Wednesday was a bad day.

Not the kind of bad day where you get a flat, your dog pooped on the rug, the sink clogged and your hair didn’t fall how you wanted. Wednesday was a bad emotional day, where my insides were overflowing and my heart felt like it was going to explode and it felt like a fog machine was released into my skull and nothing felt right. I felt empty and full at the same time. I felt heavy and also like I was just gliding about my morning. It was my day off, and my house was a mess, and I felt helpless.

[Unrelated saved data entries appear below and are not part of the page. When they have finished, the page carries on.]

Machine-learning estimates, not calculations

1. baddeleyite-type hafnia, hafnium-site molybdenum paired with oxygen-site tellurium (Mo_Hf–Te_O): ML-HSE binding energy of the complex for neutral defects (energy cost of separating the pair) 0.84 eV
2. beta-silicon nitride, silicon-site zirconium paired with an oxygen interstitial (Zr_Si–O_i): surrogate HSE binding energy of the complex for (Zr_Si–O_i)²⁻ from Zr_Si⁰ + O_i²⁻ (energy cost of separating the pair) 1.25 eV
3. C (Fd-3m), As on C's site next to In on C's site: surrogate HSE binding energy of the complex for neutral defects (energy cost of separating the pair) 3.2 eV
4. HZO (Pc), copper interstitial paired with a potassium interstitial (Cu_i–K_i), compositionally ordered alloy: ML-predicted HSE binding energy of the complex for Fermi level at the host's own trapped hole's level (energy cost of separating the pair) -0.44 eV
5. CuAu-I ordered GaInAs2 (P-4m2), indium-site scandium paired with a vacant indium site (Sc_In–Va_In), compositionally ordered alloy: ML-HSE binding energy of the complex for EF = Ev + Eg/2 (energy cost of separating the pair) 0.07 eV
6. 4H-silicon carbide, silicon-site tin paired with carbon-site vanadium: ML-predicted HSE binding energy of the complex for neutral defects (energy cost of separating the pair) 0.31 eV
7. c-boron nitride, nitrogen-site oxygen paired with a beryllium interstitial (O_N–Be_i): ML-estimated HSE binding energy of the complex for p-type limit, EF = Ev (energy cost of separating the pair) -2.29 eV
8. zinc-blende gallium(III) arsenide, gallium-site iron paired with gallium-site rhenium (Fe_Ga–Re_Ga): ML-predicted HSE binding energy of the complex for p-type limit, EF = Ev (energy cost of separating the pair) 0.12 eV
9. bixbyite indium(III) oxide, indium-site beryllium paired with indium-site magnesium (Be_In–Mg_In): ML-predicted HSE binding energy of the complex for (Be_In–Mg_In)⁺ from Be_In⁺ + Mg_In⁰ (energy cost of separating the pair) 0.92 eV
10. molybdenite (molybdenum disulphide) (P63/mmc), molybdenum-site manganese paired with molybdenum-site titanium (Mn_Mo–Ti_Mo): ML-HSE binding energy of the complex for neutral defects (energy cost of separating the pair) 0.7 eV
11. alpha-quartz SiO2 (P3221), As on Si's site next to Ca on Si's site: ML-HSE binding energy of the complex for (As_Si–Ca_Si)²⁺ from As_Si⁺ + Ca_Si⁺ (energy cost of separating the pair) 0.39 eV
12. alpha-Al2O3 (R-3c), Fe on Al's site next to La on Al's site: ML-estimated HSE binding energy of the complex for (Fe_Al–La_Al)²⁺ from Fe_Al⁺ + La_Al⁺ (energy cost of separating the pair) 0.39 eV
13. IGZO (P2/m), gallium-site magnesium paired with indium-site silicon (Mg_Ga–Si_In), compositionally ordered alloy: ML-predicted HSE binding energy of the complex for neutral defects (energy cost of separating the pair) 3.05 eV
14. hexagonal gallium(III) nitride, nitrogen-site arsenic paired with gallium-site lutetium (As_N–Lu_Ga): ML-estimated HSE binding energy of the complex for neutral defects (energy cost of separating the pair) -0.36 eV
15. cubic scandia, scandium-site lithium paired with scandium-site rhenium (Li_Sc–Re_Sc): estimated HSE binding energy of the complex for (Li_Sc–Re_Sc)³⁺ from Li_Sc⁰ + Re_Sc³⁺ (energy cost of separating the pair) 0.36 eV
16. 2H-tungsten diselenide, tungsten-site rhenium paired with an iron interstitial (Re_W–Fe_i): surrogate HSE binding energy of the complex for p-type limit, EF = Ev (energy cost of separating the pair) -0.8 eV
17. copper(I) oxide (Pn-3m), oxygen-site bromine paired with copper-site titanium (Br_O–Ti_Cu): ML-estimated HSE binding energy of the complex for p-type limit, EF = Ev (energy cost of separating the pair) -0.38 eV
18. cubic indium(III) phosphide (F-43m), indium-site calcium paired with indium-site magnesium (Ca_In–Mg_In): surrogate HSE binding energy of the complex for (Ca_In–Mg_In)⁻ from Ca_In⁻ + Mg_In⁻ + h⁺ (energy cost of separating the pair) -0.01 eV
19. diamond cubic silicon (Fd-3m), lithium interstitial paired with a sodium interstitial (Li_i–Na_i): ML-estimated HSE binding energy of the complex for (Li_i–Na_i)⁰ from Li_i⁺ + Na_i⁺ + 2 e⁻ (energy cost of separating the pair) 0 eV
20. diamond-cubic Ge (Fd-3m), As on Ge's site next to interstitial N: surrogate HSE binding energy of the complex for neutral defects (energy cost of separating the pair) 0.91 eV
21. CaF2 (Fm-3m), As on Ca's site next to Se on F's site: estimated HSE binding energy of the complex for (As_Ca–Se_F)²⁻ from As_Ca⁻ + Se_F⁻ (energy cost of separating the pair) 1.3 eV
22. zinc-blende aluminum arsenide (F-43m), aluminum-site boron paired with aluminum-site zinc (B_Al–Zn_Al): ML-estimated HSE binding energy of the complex for neutral defects (energy cost of separating the pair) 0.04 eV
23. rutile stannic oxide (P42/mnm), tin-site cadmium paired with tin-site tungsten (Cd_Sn–W_Sn): surrogate HSE binding energy of the complex for (Cd_Sn–W_Sn)²⁺ from Cd_Sn⁰ + W_Sn²⁺ (energy cost of separating the pair) 0.63 eV
24. MgO (Fm-3m), Cl on O's site next to Sc on Mg's site: ML-HSE binding energy of the complex for neutral defects (energy cost of separating the pair) 0.7 eV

Machine-learning estimates, not calculations

We ran ML-estimated HSE06 on an interstitial N atom and the Cd-on-Mg substitution on neighbouring sites in rock-salt MgO and found that its binding energy (positive if they attract) (Cd_Mg(0) + N_i(-1) → Cd_Mg–N_i(-1)) is 0.19 eV. We ran estimated r2SCAN on Bi(i) [+1] in Al2O3 (θ-phase) and found that its migration barrier is 0.61 eV. We ran ML-HSE06 on substitutional iron on the hafnium sublattice paired with a Zr_Hf substitution in monoclinic HfO2 [P21/c] (remark: shallow levels aren't counted) and found that its energy of the -1/-2 transition above the valence band top is 3.38 eV. When Ga in place of one Al atom paired with a Fe atom at an interstitial site in wurtzite AlN is calculated with ML-predicted HSE06, the binding energy (positive if they attract) (Ga_Al(0) + Fe_i(+2) → Ga_Al–Fe_i(+2)) is 0.08 eV. We ran ML-estimated HSE06 on a nearest-neighbor pair of interstitial N and interstitial Cr in rutile GeO2 and found that its binding energy (positive if they attract) (between neutral defects) is 2.48 eV. We ran surrogate HSE06 on one Sn atom in place of a host Ga atom with the Y_Ga substitutional defect as its nearest neighbour in wurtzite GaN and found that its binding energy (positive if they attract) (Fermi level at mid-gap) is -0.03 eV. We ran surrogate HSE06 hybrid DFT on interstitial O next to interstitial vanadium (V, which isn't a vacancy) in diamond cubic Si [Fd-3m] and found that its binding energy (positive if they attract) (between neutral defects) is 0.66 eV. We ran estimated HSE06 on a complex of B replacing a C atom and a Cl_C substitution in 3C-SiC [F-43m] and found that its binding energy when E_F lies at the valence band's top is 0.65 eV. We ran surrogate HSE06 on a missing Si atom next to a N atom at an interstitial site in α-quartz SiO2 (remark: shallow levels aren't counted) and found that its position of the +1/0 level above the VBM is 2.67 eV. We ran ML-estimated HSE06 on the As_Hf-Ti_Zr pair in HfZrO4 [Pc] (an ordered alloy) and found that its binding energy (positive if they attract) (As_Hf(-1) + Ti_Zr(0) → As_Hf–Ti_Zr(-1)) is 0.24 eV. We ran estimated HSE06 on a single Mg atom replacing B next to the Cu_i defect in c-BN and found that its fixed-charge binding energy for Mg_B(-1) + Cu_i(+1) → Mg_B–Cu_i(0) is 1.47 eV. We ran estimated HSE06 on W on Ga's site next to a vacancy of P in cubic GaP (remark: shallow levels aren't counted) and found that its 0/-1 level relative to the VBM is 1.26 eV. When a complex of Ti on the Si sublattice and Mn at a site normally held by Si at nearest-neighbour separation in beta-Si3N4 [P63/m] is calculated with surrogate HSE06, the binding energy when E_F lies at mid-gap is 0.34 eV. We ran estimated HSE06 on O at an interstitial site next to a single Mn atom replacing Y in bixbyite Y2O3 (remark: shallow levels aren't counted) and found that its +2/+1 thermodynamic level (from VBM) is 0.72 eV. When C(O) diffusing via V(O) in the 0 charge state in bixbyite In2O3 is calculated with estimated r2SCAN, the activation energy for migration is 2.11 eV. We ran ML-HSE06 on a nearest-neighbor pair of Zr at a Ga site and P on the Ga site in zinc-blende GaAs (remark: shallow levels aren't counted) and found that its energy of the +3/+1 transition above the valence band top is 0.45 eV. We ran ML-estimated HSE06 on the Fe_Zr-Re_Zr complex in monoclinic ZrO2 [P21/c] and found that its E_B (neutral) is 2.87 eV. When P in place of one Hf atom beside substitutional Mo on the Si sublattice in hafnon (HfSiO4) is calculated with ML-estimated HSE06 (remark: shallow levels aren't counted), the ε(-1/-3) − E_V is 5.68 eV. When vacancy-assisted Be on Ti sites (with V_Ti), q = -6 in TiO2 (anatase) is calculated with surrogate HSE06, the diffusion barrier is 1.93 eV. We ran ML-estimated HSE06 on a complex of Al in place of one Ga atom and a P_Ga substitution in β-Ga2O3 and found that its binding energy (Fermi level at mid-gap) is 0.03 eV. When a complex of zinc replacing an oxygen atom and a sodium atom at an interstitial site in crystalline InGaZnO4, with Ga and Zn ordered in rows is calculated with ML-predicted HSE06 (remark: shallow levels aren't counted), the position of the +5/+3 level above the VBM is 0.91 eV. When In replacing a Zn atom next to Zn at an O site in B4 ZnO is calculated with surrogate HSE06 (remark: shallow levels aren't counted), the +3/+2 thermodynamic level (from VBM) is 1.26 eV. We ran ML-predicted HSE06 on interstitial Co next to interstitial Na in sphalerite (ZnS) and found that its pair binding energy at total charge +1 is 0.14 eV.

Estimates for ideal, clean interfaces

KBr (110) (Fm-3m) deposited on CaZn2P2 (10-11) (P-3m1) was studied in ML-r²SCAN+rVV10, where its ideal work of separation equals 0.41 J m-2. Within ML-r²SCAN+rVV10, LaCu2 (0001) (P6/mmm) deposited on GdNbO4 (010) (C2/c) (remark: this method failed a lab check: work of separation) is found to have an ideal work of separation of 1.33 J m-2. Within ML-r²SCAN+rVV10, P63/mmc Ti(10-10) on P21212 As2SO6(001) (remark: this method failed a lab check: work of separation) is found to have an ideal work of separation of 4.57 J m-2. Within ML-r²SCAN+rVV10, a film of Sc (0001) on BaWO4 (001) (scheelite structure) (remark: this method failed a lab check: a work of adhesion's change between two substrates) is found to have an ideal work of separation of 1.94 J m-2. Within ML-r²SCAN+rVV10, WSi2 (110) (I4/mmm) deposited on CaMg2N2 (0001) (P-3m1) (remark: this method failed a lab check: work of separation) is found to have an ideal work of separation of 1.54 J m-2. Within ML-r²SCAN+rVV10, Pm-3m HoRh(100) on P63/mcm Ti5Si3(10-10) is found to have an ideal work of separation of 4.45 J m-2. Within ML-r²SCAN+rVV10, NbAu2 (11-20) (P6/mmm) deposited on Ag2BaGeS4 (100) (I-42m) (remark: this method failed a lab check: work of separation) is found to have an ideal work of separation of 1.66 J m-2. LaZn (110) (Pm-3m) deposited on Ga2O3 (01-12) (R-3c) was studied in ML-r²SCAN+rVV10 (remark: this method failed a lab check: work of separation), where its ideal work of separation equals 2.4 J m-2. Ti2Se (010) (Pnnm) deposited on Ca2SnO4 (010) (Pbam) was studied in ML-r²SCAN+rVV10 (remark: this method failed a lab check: work of separation), where its ideal work of separation equals 3.89 J m-2. W (100) (Im-3m) deposited on CaBr2 (110) (Pnnm) was studied in ML-r²SCAN+rVV10 (remark: this method failed a lab check: work of separation), where its ideal work of separation equals 0.75 J m-2. Within ML-r²SCAN+rVV10, Ti3AlC2 (0001) (P6_3/mmc) deposited on ZrSi2 (010) (Cmcm) is found to have an ideal work of separation of 5.26 J m-2. Within ML-r²SCAN+rVV10, NdBO3 (101) (Pnma) deposited on K2PdCl4 (001) (P4/mmm) is found to have an ideal work of separation of 0.45 J m-2. Within ML-r²SCAN+rVV10, a film of Ce (111) on MoN (10−10) (δ-MoN structure) (remark: this method has passed no lab check, and failed one on pairs that react) is found to have an ideal work of separation of 3.16 J m-2. Within ML-r²SCAN+rVV10, TbZn (100) (Pm-3m) deposited on HfSe3 (001) (P2_1/m) (remark: this method failed a lab check: work of separation) is found to have an ideal work of separation of 2.76 J m-2. Within ML-r²SCAN+rVV10, NiAl (110) (Pm-3m) deposited on Hf5Al3N (10-11) (P6_3/mcm) is found to have an ideal work of separation of 3.02 J m-2. Within ML-r²SCAN+rVV10, Fe3O4 (100) (Fd-3m) deposited on Pt (111) (Fm-3m) is found to have an ideal work of separation of 2.78 J m-2. Pmn21 Te2SO7(010) on Pm-3m RbCaF3(100) was studied in ML-r²SCAN+rVV10, where its ideal work of separation equals 0.15 J m-2. Within ML-r²SCAN+rVV10, TiTc (111) (Pm-3m) deposited on CaI2 (0001) (P-3m1) (remark: this method failed a lab check: work of separation) is found to have an ideal work of separation of 0.52 J m-2. Within ML-r²SCAN+rVV10, YIr2 (100) (Fd-3m) deposited on CaPtO3 (110) (Cmcm) (remark: this method failed a lab check: work of separation) is found to have an ideal work of separation of 3.89 J m-2. Ni2In3 (10-10) (P-3m1) deposited on V6C5 (0001) (P3_112) was studied in ML-r²SCAN+rVV10, where its ideal work of separation equals 3.43 J m-2. Within ML-r²SCAN+rVV10, CuGaS2 (110) (I-42d) deposited on TmOI (001) (P4/nmm) is found to have an ideal work of separation of 0.23 J m-2. TiSb2 (110) (I4/mcm) deposited on ScPt (110) (Pm-3m) was studied in ML-r²SCAN+rVV10, where its ideal work of separation equals 1.93 J m-2. Pm-3m LaPb3(100) on I41/a SrMoO4(001) was studied in ML-r²SCAN+rVV10 (remark: this method failed a lab check: work of separation), where its ideal work of separation equals 0.74 J m-2. Ni2In3 (10-10) (P-3m1) deposited on RuAs2 (010) (Pnnm) was studied in ML-r²SCAN+rVV10 (remark: this method failed a lab check: work of separation), where its ideal work of separation equals 2.23 J m-2. Within ML-r²SCAN+rVV10, Bi2Ru2O7 (100) (Fd-3m) deposited on MnS (100) (Fm-3m) (remark: this method failed a lab check: work of separation) is found to have an ideal work of separation of 1.2 J m-2. Within ML-r²SCAN+rVV10, Fddd Ag2SO4(001) on Immm CsS(010) is found to have an ideal work of separation of 0.75 J m-2. I4/mcm Zr2Si(101) on Fm-3m Pt(111) was studied in ML-r²SCAN+rVV10, where its ideal work of separation equals 5.24 J m-2. BaBr2 (100) (Pnma) deposited on SrO (100) (Fm-3m) was studied in ML-r²SCAN+rVV10, where its ideal work of separation equals 0.3 J m-2. Within ML-r²SCAN+rVV10, SrNb4O6 (001) (P4/mmm) deposited on TiSb2 (110) (I4/mcm) is found to have an ideal work of separation of 1.28 J m-2. F-43m NiMnSb(111) on P4/nmm InBi(102) was studied in ML-r²SCAN+rVV10, where its ideal work of separation equals 1.66 J m-2. CaTiO3 (001) (Pnma) deposited on ZnGeN2 (010) (Pna2_1) was studied in ML-r²SCAN+rVV10, where its ideal work of separation equals 1.51 J m-2. Pm-3n Nb3Te(100) on Fm-3m BaSe(100) was studied in ML-r²SCAN+rVV10 (remark: this method failed a lab check: work of separation), where its ideal work of separation equals 1.03 J m-2.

I woke up missing my mom. Yes, five years later and I still missed her as much on Wednesday as I did on the day she died and it took me quite some time to accept and admit that it’s okay to miss someone for that long. Almost everyday, I am fine. Almost everyday I think of her and smile and reminisce for a moment about a time we shared or her perfume or I remember her glasses or her discipline or that one fight we had…and even the fight makes me smile. But Wednesday – Wednesday I wanted to hug her. I wanted a conversation. I longed to smell her cigarettes (which for me is a stretch, because I *hate* cigarettes). And for all of that, I felt the way I did. I had no desire to get out of bed, but I did. I did for my dog. My gripes wouldn’t feed or walk him, and he is a responsibility I learned to cherish. I knew I had laundry, so I brought it to the living room. I did not shower. I did not wash my face. I did not put on pants (and it’s my house so why should I have to, right?).

Gilmore Girls was on Netflix so I prepared to binge watch it and as I became absorbed in the world of a mother-daughter relationship, I grew more heavy, more tired, more sad. But not a “sorry for myself sad.” This type of sad is preceded by a feeling of grief, a knowledge that whatever is making you sad you will never get back. I went to the kitchen and grabbed a bottle of Jameson. There were maybe, at best, three or four good swigs left in it from my birthday party, so I cracked it open and finished off the bottle in between text messages, laundry, television, and tears. I cried. A lot. I couldn’t remember the last time I cried. I talked to my best friend on the phone who told me to be strong and I believed all of her kind words and continued about my laundry and my tears, accompanied by a strong buzz.

The buzz was gone by 7 pm. I was still mostly mentally gone at that time. I did, however, feel relief. I  felt like I opened up a cap that was screwed on too tight, like the steam was let out of a boiling pot and it was finally taken off the fire, and I didn’t feel bad for drinking whiskey at three in the afternoon over the holidays or for crying over my mom. I am human.